If Quijano pulls off a victory in the final count of Sunday’s vote, he will have convinced sufficient numbers of centrist Salvadoran voters  the risks of Sánchez Cerén making a sharp left turn were simply too high (including at least a handful of overseas Salvadoran voters in the United States and elsewhere abroad, who could vote in the presidential race for the first time and who lean significantly more left than the domestic Salvadoran electorate).  It won’t be much of a mandate for Quijano’s leadership or for the ARENA approach to crime, security or economic policy.  Quijano is close to former president Francisco Flores, who is under investigation for corruption charges himself.

If Sánchez Cerén pulls off a victory, it will be thanks largely to the FMLN and the legacy of the Funes administration.  (It will also help that Saca refused to endorse either candidate, depriving Quijano, in particular, of another tool that could have united the conservative electorate.)

Salvadorans, by and large, seem relatively content with the past five years of the Funes presidency.  Ineligible for reelection, Funes significantly expanded social welfare in El Salvador — he abolished health care fees, introduced new literacy programs, provided food and clothing for schoolchildren, granted title to disputed land, introduced monthly stipends and job training for poor Salvadorans.  He also introduced anti-discrimination legislation for women, indigenous communities and sexual minorities.  Funes controversially (and secretly) negotiated a truce in 2012 between El Salvador’s two fiercest gangs, Mara Salvatrucha and Barrio 18, which led to a fragile peace between the two gangs and an appreciably lower homicide rate.  He also moved El Salvador closer to the socialist countries that comprise the Venezuela-led Alianza Bolivariana (ALBA, Bolivarian Alliance), opening new opportunities for Salvadoran business, while retaining traditionally strong ties with the United States.

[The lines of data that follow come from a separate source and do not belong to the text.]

DFT results

1. FeNiSnO4 (space group Imma), Bi substituting for Fe, site fraction 1/4: optPBE-vdW (remark: doubtful: the average over energy may be far from the value at the Fermi level itself, and can even change the other way) DOS within ~0.4 eV of E_F 0.470 states/eV per atom
2. Fe2Co5Ni4Pd (space group C2/m): EAM (force field) arithmetic mean of the Voigt and Reuss shear moduli 58.09 GPa, aggregate Young's modulus Y (VRH) 155.7 GPa, highest Γ-point phonon frequency of the simulation cell 301.8 cm-1, ΔE_mix vs. C2/m Fe2Co5Ni5 and C2/m Fe2Co5Pd5 7.839 meV atom⁻¹, ν_VRH 0.340, polycrystalline longitudinal elastic wave velocity v_l 5.164 km s⁻¹
3. Zr2TiVN4 (space group R3m), Ni substituting for vanadium, site fraction 1/4: GGA-PBEsol (remark: doubtful: the cells may differ in a second way, such as a distortion that only some of them made, so their differences needn't come from the stated change) DOS within ~0.4 eV of E_F 0.435 states/eV per atom
4. CaLa2CSn (space group P2/m), In substituting for Sn, site fraction 1/6: MS-PBEl DOS within ~0.4 eV of E_F 0.480 states/eV per atom
5. MgHfNi4 (space group F-43m), neutral Ni monovacancy, supercell size: 24 atoms: HSEsol DOS within ~0.4 eV of E_F 0.453 states/eV per atom
6. Sr2Pd2Bi3 (space group C2/m): r²SCAN formation energy from the elements -0.63 eV atom⁻¹
7. WHfSiGe3 (space group C2): GGA-PBEsol reflectivity at 589 nm 51.51 %, refractive index at a wavelength of 589 nm 4.392, imaginary refractive index (589 nm) 2.674, refractive index at a wavelength of 193 nm 1.681, imaginary refractive index (193 nm) 3.245
8. TiPdTe4 (space group P-3m1), neutral Te-on-Pd antisite defect, supercell size: 24 atoms: r2SCAN+rVV10 mean outward relaxation of the nearest neighbours around the defect 0.255 Å, maximum host-atom displacement 0.258 Å
9. In2Se5 (space group P1), Bi substituting for Se (site 4 of 5), site fraction 1/20: HSE06+D3(BJ) (remark: doubtful: it includes the strain energy of another functional's geometry) ΔE_sub 1.04 eV
10. Ti3Fe8Al (space group P3m1): optPBE-vdW (remark: doubtful) DOS within ~0.4 eV of E_F 1.018 states/eV per atom, spin polarization P close to the Fermi level -2.94 %, maximum local spin moment 1.745 Bohr magnetons
11. Zr2Pt2Ga(010) surface (space group C2/c), slab thickness = 11.2 Å: HSE12 (remark: doubtful: it includes the strain energy of another functional's geometry) surface energy γ 1.88 J m⁻²
12. Sc3CoRh2Pt6 (space group C2/m): r²SCAN (remark: doubtful) highest Γ-point phonon frequency of the simulation cell 260.4 cm-1, ΔE_mix vs. P4/mmm ScRhPt2 and P4/mmm ScCoPt2 -5.337 meV atom⁻¹
13. Nb10SeO3 (space group Amm2): r2SCAN+D3(BJ) formation energy from the elements -0.92 eV atom⁻¹
14. Pb3Sn2SeTe4(100) surface (space group I4/mmm), slab thickness = 4.5 Å: r²SCAN ionization potential (IP) 4.86 eV
15. TiNb2Mo3 (space group P4/mmm): optB88-vdW DOS within ~0.4 eV of E_F 1.044 states/eV per atom
16. Ni3Si4(010) surface (space group C2/m), slab thickness = 3.6 Å: LDA work function φ 5.03 eV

Funes occupied the business-friendly lulista left without falling far into the more radical chavista left, and that’s what Salvadoran voters will now expect of Sánchez Cerén, if he prevails.  If Sánchez Cerén has any kind of mandate in such a narrow victory, it’s that voters expect him to keep El Salvador on the same center-left path as the Funes administration.  Any attempt to introduce the kind of socialist expropriation or nationalization efforts that we’ve seen in countries like Venezuela would be controversial.  Attempts to eliminate the presidential term limit, in the same manner as Nicaraguan president Daniel Ortega (or as former Honduran president Manuel Zelaya attempted in 2009), would be controversial.  Attempts to move El Salvador closer to ALBA and Venezuela, or away from the United States (the destination of 45.8% of Salvadoran exports and the source of remittances that comprise 28.2% of Salvadoran GDP) would be controversial.

There’s also the question of fraud.  Reports of shady deals between the FMLN and Salvadoran street gangs to round up voters may or may not be credible, but the allegations should be taken seriously, though it’s important to keep in mind that ARENA isn’t immune to charges of impropriety in its time in power either.  But with such a narrow lead, it would compromise Sánchez Cerén’s presidency (and the largely positive legacy of the Funes administration) if there’s significant doubt about the legitimacy of the vote.